START TEXT UNDER STUDY

Hard work, dedication, and effort will generally result in your fullest potential. But sometimes hard work doesn’t mean you’ll win an Olympic gold medal. Sometimes you will work hard, and you will still lose. It’s a frustrating, painful aspect of sports. I’ve been there, and so have 99.9% of other swimmers who put in hard work, dedication, and effort. 

The real question is: Does knowing this stop you from putting in everything you can give?

What if you knew, right now, your “fullest potential”? What if you knew, right now, that the highest place you’d ever have was 12th at the Big Ten Championships? Would that make you want to quit, or stop trying? 

Rates of improvement do not always correspond with hard work, dedication, and effort. The hardest workers on the team are not always those who break pool and team records. The most dedicated are not always Olympic champions. Those who put forth the most effort are not always those who become champions. 

This frustrates me, too. Because I was never an Olympic champion, but I like to think I tried pretty hard over the course of my career. I worked hard. I sweat. I tried. I didn’t win, but I found my own version of personal glory. 

There are clichés in sports like if you work hard, you will improve. But sometimes, that rate of improvement will slow, or stop, even though you’re trying harder than ever. Sometimes you will try harder than you ever have, and you might swim slower than you did last week, last season, or even last year. 

The beauty in sports, despite those clichés, are the questions athletes ask themselves when facing brutal truths. If you are not able to be an Olympic champion, does that mean you stop trying? If you are not going to set a world record, do you give up? Do you stop? Do you retire? Do you quit? 

None of us know our fullest potential. That’s the other beauty in sports. But those who truly accomplish their fullest potential are those people who continue charging on despite the murky future. They generally seem to know that hard work doesn’t necessarily pay off all the time, and yet, they keep charging forward and chugging along anyway. They have answered those questions with a resounding, “I will not quit… I will keep trying my best.” Not necessarily because they believe they will win Olympic gold, but because for them, not-trying is not an option. Giving 100% is a journey in itself.

END TEXT UNDER STUDY

According to the text on hard work in swimming, what percentage of other swimmers who put in hard work, dedication, and effort have, like the writer, worked hard and still lost?

START SUPPLIED ENTRIES

compound & theory & remark & n-type barrier height [eV] \\
\hline
interface between NbO and InGaP2 (110) & ML-r2SCAN with HSE06 band edges & this method failed a lab check & 0.87 \\
interface between MoAl5 and AlGaSb2 (001) & ML-r2SCAN with HSE06 band edges & this method failed a lab check & 0.40 \\
interface between ZrIr2 and AlGaSb2 (001) & ML-r2SCAN with HSE06 band edges & this method failed a lab check & 0.47 \\
V3Ir on diamond(111) & ML-r2SCAN with HSE06 band edges & this method failed a lab check & 3.92 \\
interface between Ti2N and diamond (001) & ML-r2SCAN with HSE06 band edges & this method failed a lab check & 4.05 \\
interface between Ni2Ge and 3C-SiC (110) & ML-r2SCAN with HSE06 band edges & this method failed a lab check & 0.62 \\
interface between ErGa3 and SiGe (110) & ML-r2SCAN with HSE06 band edges & this method failed a lab check; 4f levels left out & 0.67 \\
interface between LuB2 and 3C-SiC (001) & ML-r2SCAN with HSE06 band edges & this method failed a lab check & 0.46 \\
interface between CuGa2 and 3C-SiC (110) & ML-r2SCAN with HSE06 band edges & this method failed a lab check & 0.72 \\
interface between YRh2 and AlN (10-10) & ML-r2SCAN with HSE06 band edges & this method failed a lab check & 3.04 \\
interface between ScPd2Ga and InAlAs2 (110) & ML-r2SCAN with HSE06 band edges & this method failed a lab check & 0.38 \\
interface between TaRu and SiGe (110) & ML-r2SCAN with HSE06 band edges & this method failed a lab check & 0.73 \\
interface between Ni2In3 and Si (001) & ML-r2SCAN with HSE06 band edges & this method failed a lab check & 0.56 \\
WIr3 on Ge(110) & ML-r2SCAN with HSE06 band edges & this method failed a lab check & 0.51 \\
interface between V3Si and Ga2AsSb (001) & ML-r2SCAN with HSE06 band edges & this method failed a lab check & 0.18 \\
interface between TiPt8 and Si (110) & ML-r2SCAN with HSE06 band edges & this method failed a lab check & 0.66 \\
interface between AuIn2 and InAlAs2 (110) & ML-r2SCAN with HSE06 band edges & this method failed a lab check & 0.70 \\
interface between Pt3Pb and β-Ga2O3 (100) & ML-r2SCAN with HSE06 band edges & this method failed a lab check & 0.63 \\
interface between Sc3RuC4 and Ga2AsP (001) & ML-r2SCAN with HSE06 band edges & this method failed a lab check & 0.77 \\
interface between Pb and AlGaN2 (0001) & ML-r2SCAN with HSE06 band edges & this method failed a lab check & 1.52 \\
interface between TiRe and CdS (0001) & ML-r2SCAN with HSE06 band edges & this method failed a lab check & -0.26 \\
WSi2 on N-terminated diamond(110) & ML-r2SCAN with HSE06 band edges & this method failed a lab check & 2.55 \\
WSi2 on β-Ga2O3(-201) & ML-r2SCAN with HSE06 band edges & this method failed a lab check & -0.05 \\
interface between Re2P and CdTe (001) & ML-r2SCAN with HSE06 band edges & this method failed a lab check & 0.51 \\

Output of a DFT surrogate for known or invented materials.

We ran ML-r2SCAN and r2SCAN+rVV10 on orthorhombic Al3PS3 (space group Pmn21) and found that its electronic polarisability is 21.6 Å³ per formula unit.
When orthorhombic Zn3Ru2O7 (space group Cmc21) is calculated with ML-PBEsol+U, the electronic polarisability is 23.2 Å³ per formula unit.
We ran ML-HSE06 hybrid DFT on monoclinic Gd15Ti9O40 (space group Pm) and found that its electronic polarisability is 78 Å³ per formula unit.
When orthorhombic Al2GaSnTe5AsSe (space group Amm2) is calculated with ML-HSE06 hybrid DFT, the electronic polarisability is 58.8 Å³ per formula unit.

# Approximate values from a learned model for known or invented materials (not calculations)

ML-DFT (r2SCAN) predicts that CaNiSn (space group Pnma) has an intraband plasma frequency of 3.37 eV.
ML-DFT (r2SCAN) gives CuZn4S5 (space group P3m1) an intraband plasma frequency of 2.09 eV.
ML-DFT (r2SCAN) predicts that CCo2GeSnY2 (space group Cm, #8) has an intraband plasma frequency of 2.74 eV.
ML-DFT (r2SCAN) predicts that ordered Ga0.8Al0.2 (space group R-3, #148) has an intraband plasma frequency of 9.16 eV.
ML-DFT (r2SCAN) predicts that BaCuSi (space group P63/mmc, #194) has an intraband plasma frequency of 4.31 eV.
ML-DFT (r2SCAN) gives GeSiY (space group Cmcm, #63) an intraband plasma frequency of 5.46 eV.
ML-DFT (r2SCAN) gives Ca2Hf3In5Sc3Ta2Zn5 (space group I-4m2, #119) an intraband plasma frequency of 2.16 eV.
ML-r2SCAN+rVV10 predicts that Ti6Nb3SbSe19 (space group Pccm) has an intraband plasma frequency of 1.57 eV.
ML-DFT (r2SCAN) predicts that Au3Cu16Ir2Mn3Te4 (space group Fmm2, #42) has an intraband plasma frequency of 2.63 eV.
ML-DFT (r2SCAN) gives Ag3Y5 (space group I4/mcm, #140) an intraband plasma frequency of 1.98 eV.
ML-DFT (r2SCAN) predicts that Ag3Ga3Mg2 (space group P3, #143) has an intraband plasma frequency of 5.61 eV.
ML-DFT (r2SCAN) predicts that Ca3Cu5N8YZn4 (space group C2/m, #12) has an intraband plasma frequency of 2.25 eV.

compound, symmetry, system, method, remark, result
MgSn4Po5, I4/m, -, ML-r²SCAN+rVV10, -, formation energy -0.25 eV/atom
Ba4HgCdSn2, R-3m, -, ML-r²SCAN, -, bulk modulus 26.7 GPa
ScAs, Fm-3m, (110) surface, an ML model of the study of adsorption in HSE06 (starting from r²SCAN's structures), -, adsorption energy of H by HSE06 0.33 eV
TlAgCuF4, I-4, -, ML-r²SCAN, -, bulk modulus 38.6 GPa
amorphous Ta71Y29 oxynitride with 12% N, -, -, ML-r²SCAN with HSE06's shift, a learned potential made the glass; this method failed a lab check, estimated Tauc gap 4.07 eV
SrO2, Immm, at 300 kelvin, ML-r²SCAN, -, isotopically pure lattice thermal conductivity 6.1 W/(m K)
"amorphous silicon calcium hafnium oxynitride (Ca/(Si+Ca+Hf) = 0.29, Hf/(Si+Ca+Hf) = 0.03, N/(N+O) = 0.47)", -, -, ML-r²SCAN+rVV10, a learned potential made the glass, formation energy -2.22 eV/atom
a-Sn0.61Ga0.29Zn0.1O1.75, -, -, ML-r²SCAN+rVV10, a learned potential made the glass, formation energy -1.79 eV/atom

Estimates, from a fitted model

Columns: ML-estimated C44 [GPa]; ML-estimated bulk modulus [GPa]
Mn2.47Sn1.53, 50 59
DyNi2Ge2 (space group I4/mmm), 56 122
Fe0.98Mg0.01Ca0.0094Ba0.0006TeO3, 33 57
Cu0.74Pd0.26, 75 153
SrIr2Si2C, 60 163
Mn0.5Cu1.5O, 22 104
NdGe0.83Nb0.17O3, 51 124
Li0.05Na0.95Br (space group Fm-3m, #225), 10 20.7
SmLiCs2Br6, 9 17.0
Ir0.02Rh0.98, 190 273
Mg0.48Fe0.52O, 80 153
TiFe13 (space group Fm-3c, #226), 110 156
K2Zn3CoSn3Cl22, 7.1 14.7
Ir3Pd7, 110 235
La0.41Y0.59, 19 34.3
Cs2KGa3Se6, 9 19.3
GaSbS4 (space group I-4, #82), 19 20.6
Cr0.9Fe0.1 (space group Fm-3m, #225), 110 185
CePt3, 47 171
Si0.96Sb0.04 (space group P63/mmc), 55 85
Fe0.2Cu0.8Al2O4, 110 197
CeMn2, 35 68
TlAs, 28 49.3
LaSiSn, 42 67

# Output of a DFT surrogate (not first-principles results)

orthorhombic Ge4La3Pd4 (space group Immm, No. 71) | ML-r2SCAN | imaginary permittivity ε″ at 633 nm: 10.0
Y2Ir2CP2 (space group C2/m) | ML-r2SCAN | imaginary permittivity ε″ at 633 nm: 14.1
monoclinic Cu6Mg3Sb8Sr3W8 (space group Cm, No. 8) | ML-r2SCAN | imaginary permittivity ε″ at 633 nm: 17.2
Hf2Y21B6 (space group Fm-3m) | ML-r2SCAN | imaginary permittivity ε″ at 633 nm: 15.9
tetragonal CuNb14Pd (space group P4/mbm, No. 127) | ML-r2SCAN | imaginary permittivity ε″ at 633 nm: 25.6
orthorhombic Au7Cs3 (space group Cmmm, No. 65) | ML-r2SCAN | imaginary permittivity ε″ at 633 nm: 8.3
rhombohedral Fe3Mg2Sn (space group R-3m, No. 166) | ML-r2SCAN | imaginary permittivity ε″ at 633 nm: 17.7
cubic NbTh (space group Pm-3m, No. 221) | ML-r2SCAN | imaginary permittivity ε″ at 633 nm: 24.8
tetragonal Ga2In5Y (space group I4/mmm, No. 139) | ML-r2SCAN | imaginary permittivity ε″ at 633 nm: 26.8
Sc4NiP (space group P4/mcc) | ML-r2SCAN | imaginary permittivity ε″ at 633 nm: 14.0
BaYZn2Ge2 (space group P-3m1) | ML-r2SCAN | imaginary permittivity ε″ at 633 nm: 19.1
WFe3P2 (space group P21/m) | ML-r2SCAN | imaginary permittivity ε″ at 633 nm: 24.4
tetragonal Ba2MgNi4P3 (space group P-4m2, No. 115) | ML-r2SCAN | imaginary permittivity ε″ at 633 nm: 11.9
monoclinic SbTaTe6V (space group P2, No. 3) | ML-r²SCAN+rVV10 | imaginary permittivity ε″ at 633 nm: 12.4
monoclinic C3Co2Fe2La2Si (space group C2/m, No. 12) | ML-r2SCAN | imaginary permittivity ε″ at 633 nm: 19.6
monoclinic Ru2Si4Zr3 (space group C2/m, No. 12) | ML-r2SCAN | imaginary permittivity ε″ at 633 nm: 20.6
orthorhombic Al2Ba2SrY2 (space group Immm, No. 71) | ML-r2SCAN | imaginary permittivity ε″ at 633 nm: 13.9
orthorhombic Al2FeGaHf3Rh2 (space group Imm2, No. 44) | ML-r2SCAN | imaginary permittivity ε″ at 633 nm: 20.9
Y3ThN3F2 (space group F-43m) | ML-r2SCAN | imaginary permittivity ε″ at 633 nm: 3.2
tetragonal Ca2SnV2 (space group P4/mbm, No. 127) | ML-r2SCAN | imaginary permittivity ε″ at 633 nm: 17.9
YZn4S (space group Pmma) | ML-r2SCAN | imaginary permittivity ε″ at 633 nm: 20.9
cubic AuNiSnZn (space group F-43m, No. 216) | ML-r2SCAN | imaginary permittivity ε″ at 633 nm: 27.9
orthorhombic As6BaLa7SSe (space group Pmmm, No. 47) | ML-r²SCAN+rVV10 | imaginary permittivity ε″ at 633 nm: 5.8
Pb2AgSeO6 (space group Fm-3m) | ML-r2SCAN | imaginary permittivity ε″ at 633 nm: 2.4
orthorhombic Ga3InSr (space group Cmcm, No. 63) | ML-r2SCAN | imaginary permittivity ε″ at 633 nm: 27.3
triclinic B10Nb3ScTa4 (space group P-1, No. 2) | ML-r2SCAN | imaginary permittivity ε″ at 633 nm: 19.7
NbVB4 (space group P6/mmm) | ML-r2SCAN | imaginary permittivity ε″ at 633 nm: 17.2
monoclinic AgSSc4Se2 (space group P2/m, No. 10) | ML-r2SCAN | imaginary permittivity ε″ at 633 nm: 10.3
cubic BiCu4Ga (space group F-43m, No. 216) | ML-r2SCAN | imaginary permittivity ε″ at 633 nm: 26.8
tetragonal Ag2Al2La (space group P4/nmm, No. 129) | ML-r2SCAN | imaginary permittivity ε″ at 633 nm: 14.1
PdHfSi3 (space group Cmcm) | ML-r2SCAN | imaginary permittivity ε″ at 633 nm: 27.2
hexagonal Al2CaZn3 (space group P6_3/mmc, No. 194) | ML-r2SCAN | imaginary permittivity ε″ at 633 nm: 31.7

Compound & Symmetry & Theory & Estimated band gap [eV] \\
\hline
AlCl₂F & #71 & ML-hybrid DFT (HSE06) & 6.76 \\
As₃Mn₁₂PSe₆ & #8 & ML-hybrid DFT (HSE06) & 1.67 \\
KLiYF5 & P21/c & ML-hybrid DFT (HSE06) & 9.52 \\
Br₂Cr₂CuNiO₈ & #160 & ML-hybrid DFT (HSE06) & 0.00 \\
Rb5In4I9 & P4/mmm & ML-hybrid DFT (HSE06) & 1.97 \\
Co₂Sb₂VY & #31 & ML-hybrid DFT (HSE06) & 1.13 \\
MoO₆Te & #11 & ML-DD-r2SCANH with spin-orbit coupling & 3.85 \\
clinosafflorite (cobalt diarsenide) & - & ML-GW (G₀W₀@HSE06) & 0.46 \\
CaAg(NO3)2 & C2/c & ML-hybrid DFT (HSE06) & 1.65 \\
Tl2Ce4O11 & P21/c & ML-hybrid DFT (HSE06) & 3.00 \\
BaSrZrSe4 & P21/m & ML-hybrid DFT (HSE06) & 2.66 \\
Fr2NaCoCl6 & Immm & ML-hybrid DFT (HSE06) & 2.13 \\
CsBaF3 & Pm-3m & ML-hybrid DFT (HSE06) & 7.60 \\
Fr₃GeMg₅Sb₃ & #160 & ML-hybrid DFT (HSE06) & 1.09 \\
caesium magnesium chloride & #194 & ML-hybrid DFT (HSE06) & 6.67 \\
GdGeLiN₄Sn & #82 & ML-hybrid DFT (HSE06) & 3.14 \\
Nb₄O₃₂SnSr₂₃ & #8 & ML-hybrid DFT (HSE06) & 1.25 \\
C₃₆H₃₀Cl₂MnO₂Sb₂ & #1 & ML-hybrid DFT (HSE06) & 3.23 \\
Ba₄Cd₂Hg₆O₁₀Se₅Zn₃ & #8 & ML-hybrid DFT (HSE06) & 1.58 \\
AgCl₂Na & #166 & ML-hybrid DFT (HSE06) & 4.06 \\
Ga₂HgLi₆Np₃Se₁₃ & #4 & ML-hybrid DFT (HSE06) & 1.58 \\
C₄H₆Br₂FeN₂O₂ & #7 & ML-hybrid DFT (HSE06) & 3.26 \\
CaHInMnOS₃ & #164 & ML-HSEsol & 2.15 \\
BrCd₁₂H₁₇OZn & #2 & ML-hybrid DFT (HSE06) & 1.39 \\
AgCd2GaS4 (space group I-42m, No. 121), temperature: 300 K by ML-r2SCAN => κL (isotopically pure) 2.2 W/mK
Ba2LaPaS6(001) (space group P21/c, No. 14), from the bulk band edges by ML-r2SCAN+rVV10 => E_vac − E_VBM 4.8 eV
amorphous As45S40Se15 by ML-r2SCAN+D3 (remark: a learned potential made the glass) => energy of formation (E_form) 0.0 eV/atom
TaMn2Pt (space group P4/mmm, No. 123), neutral Pt vacancy (V_Pt), Pt-rich by ML-r2SCAN => energy of formation 3.5 eV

| Crystal | Space group | System | Method | Remark | Formation energy at the VBM for charge state -1 [eV] |
|---|---|---|---|---|---|
| Ag$_{4}$GaAl$_{3}$Te$_{2}$S$_{6}$ | C2, #5 | substitutional Mg on the Ga site, in the growth that favours it most | ML-r2SCAN+rVV10 with HSE06 band edges | further charges may be stable | 1.68 |
| V$_{3}$LaO$_{9}$ | P2$_{1}$/m, #11 | substitutional Ni on the vanadium site, in the growth that favours it most | ML-r2SCAN with HSE06 band edges | further charges may be stable | 5.80 |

Estimates, from a fitted model

Columns: ML-estimated thermal conductivity [W/(cm K)]; ML-estimated modulus of compression [GPa]; ML-estimated Debye temperature [kelvin]; ML-estimated formation enthalpy [eV/atom]; ML-estimated modulus of rigidity [GPa]
LaPSe₂O, 0.0167 44.8 220 -1.84 20.7
Sc₀.₃₈Yb₁.₆₂Ti₂O₇, 0.0223 203 550 -3.57 97
GdAgTe2, 0.0088 43.8 180 -1.04 21.2
GdGaOS, 0.0248 74 280 -2.27 39.3
CuCr₁.₇Sn₀.₃S₄, 0.0185 91 330 -0.77 37.0
SbGeSi₃, 0.096 67 350 0.02 42.5
Ba₁₂Be₁₇O₂₉, 0.0386 105 420 -3.09 48.6
Cu2Ag3GeSb3Se9, 0.00336 39.2 180 -0.25 14.7
C₃N, 0.364 40.2 520 0.19 34.5
Yb₂C₂O₇, 0.0399 112 430 -2.67 53
GaSeBr, 0.0196 20.5 170 -0.92 11.7
K₈TiAs₄, 0.0087 18.7 190 -0.64 8.6
Sr₂GeP₂ (P2₁/c), 0.0180 51 320 -0.99 31.0
Cu₃NbS₃.₈₈Se₀.₁₂, 0.0370 43.3 290 -0.71 25.4
Ba(OH)Cl, 0.0186 36.7 220 -2.39 15.0
BaSnP2, 0.0268 45.2 250 -0.70 23.4
Ca₃GeI₂, 0.0124 27.9 230 -1.40 18.6
SRhSi (Pnma), 0.140 152 510 -0.70 92
Au₃ZrS₃.₉Se₀.₁, 0.0118 49.6 160 -0.62 16.3
CaLaCoRuO₆, 0.0239 140 410 -2.37 61
Rb3YbSi2O7, 0.0266 71 350 -2.98 35.4
Ho₂InNbS₇, 0.0076 66 280 -1.57 33.2
Ce2.95La0.05MnSb5, 0.0177 65 200 -1.00 30.8
K₁₀Rb₂TbPS₁₀, 0.0070 21.5 220 -1.43 9.8
CaSb2S4, 0.0116 30.6 230 -0.86 16.8
TmSbIrPd, 0.102 148 220 -0.86 45.2
MgSiN₀.₆Cs₁.₄Yb₀.₀₂O₀.₀₃, 0.0118 21.0 190 -0.32 13.2
TiGeSe₄, 0.0124 33.9 230 -0.77 22.0
In₅P₃Te₃, 0.0227 43.5 200 -0.39 19.9
ZnSnP₁.₄₉As₀.₅₁ (I-42d), 0.0418 68 330 -0.29 38.3
K3AsO3.1Se0.9, 0.0099 26.0 250 -1.76 12.3
Ba2.2Ca0.8MoNbO8.5, 0.0117 80 360 -2.97 45.2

Formula & Symmetry & Theory & Result \\
\hline
Ta$_{12}$Ga$_{2}$SiPt$_{6}$C$_{3}$ & Cmcm, no. 63 & ML-r2SCAN, quasi-harmonic to first order & mean linear thermal expansion coefficient at room temperature from r2SCAN 6.8 10⁻⁶/K \\
Ti$_{5}$Ni$_{2}$Ru$_{8}$Sn$_{2}$Si$_{3}$ & C2/m, no. 12 & ML-r2SCAN+rVV10, quasi-harmonic to first order & mean linear thermal expansion coefficient at room temperature from r2SCAN 7.3 10⁻⁶/K \\
BeGaAlTiO$_{6}$ & Cm, no. 8 & ML-r2SCAN & direction-averaged coefficient of linear thermal expansion (CLTE) at room temperature 6.0 10⁻⁶/K \\
PrCuGa2 & Cmcm & ML-r2SCAN & direction-averaged coefficient of linear thermal expansion (CLTE) at room temperature 14.7 10⁻⁶/K \\
ZnScGaO4 & R3m & ML-r2SCAN, quasi-harmonic to first order & mean linear thermal expansion coefficient at room temperature from r2SCAN 5.6 10⁻⁶/K \\
Cu8Si & I4/mmm & ML-r2SCAN, quasi-harmonic to first order & mean linear thermal expansion coefficient at room temperature from r2SCAN 15.7 10⁻⁶/K \\
La3UCrCo5Sn & Pmmm & ML-r2SCAN, quasi-harmonic to first order & mean linear thermal expansion coefficient at room temperature from r2SCAN 12.5 10⁻⁶/K \\
MnSn & P63/mmc & ML-r2SCAN, quasi-harmonic to first order & mean linear thermal expansion coefficient at room temperature from r2SCAN 15.3 10⁻⁶/K \\
TiTa$_{2}$La$_{2}$ & P4/mbm, no. 127 & ML-r2SCAN, quasi-harmonic to first order & mean linear thermal expansion coefficient at room temperature from r2SCAN 9.1 10⁻⁶/K \\
Mo$_{2}$P$_{4}$WS$_{2}$ & R$\bar{3}$m, no. 166 & ML-r2SCAN+rVV10 & direction-averaged coefficient of linear thermal expansion (CLTE) at room temperature 6.5 10⁻⁶/K \\
VB & I41/amd & ML-r2SCAN & direction-averaged coefficient of linear thermal expansion (CLTE) at room temperature 5.2 10⁻⁶/K \\
Pt$_{3}$Ga$_{7}$ & Im$\bar{3}$m, no. 229 & ML-r2SCAN & direction-averaged coefficient of linear thermal expansion (CLTE) at room temperature 12.1 10⁻⁶/K \\
CoIr$_{3}$ & P$\bar{6}$m2, no. 187 & ML-r2SCAN & direction-averaged coefficient of linear thermal expansion (CLTE) at room temperature 8.1 10⁻⁶/K \\
τ-Mo$_{2}$Co$_{21}$B$_{6}$ & - & ML-r2SCAN & direction-averaged coefficient of linear thermal expansion (CLTE) at room temperature 10.2 10⁻⁶/K \\
RbYSc$_{4}$Zr$_{2}$N$_{8}$ & P2$_{1}$/m, no. 11 & ML-r2SCAN, quasi-harmonic to first order & mean linear thermal expansion coefficient at room temperature from r2SCAN 9.2 10⁻⁶/K \\
MnSnPd2S2O2 & C222 & ML-r2SCAN+U & direction-averaged coefficient of linear thermal expansion (CLTE) at room temperature 9.8 10⁻⁶/K \\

END SUPPLIED ENTRIES

WRITTEN SOLUTION: 99.9%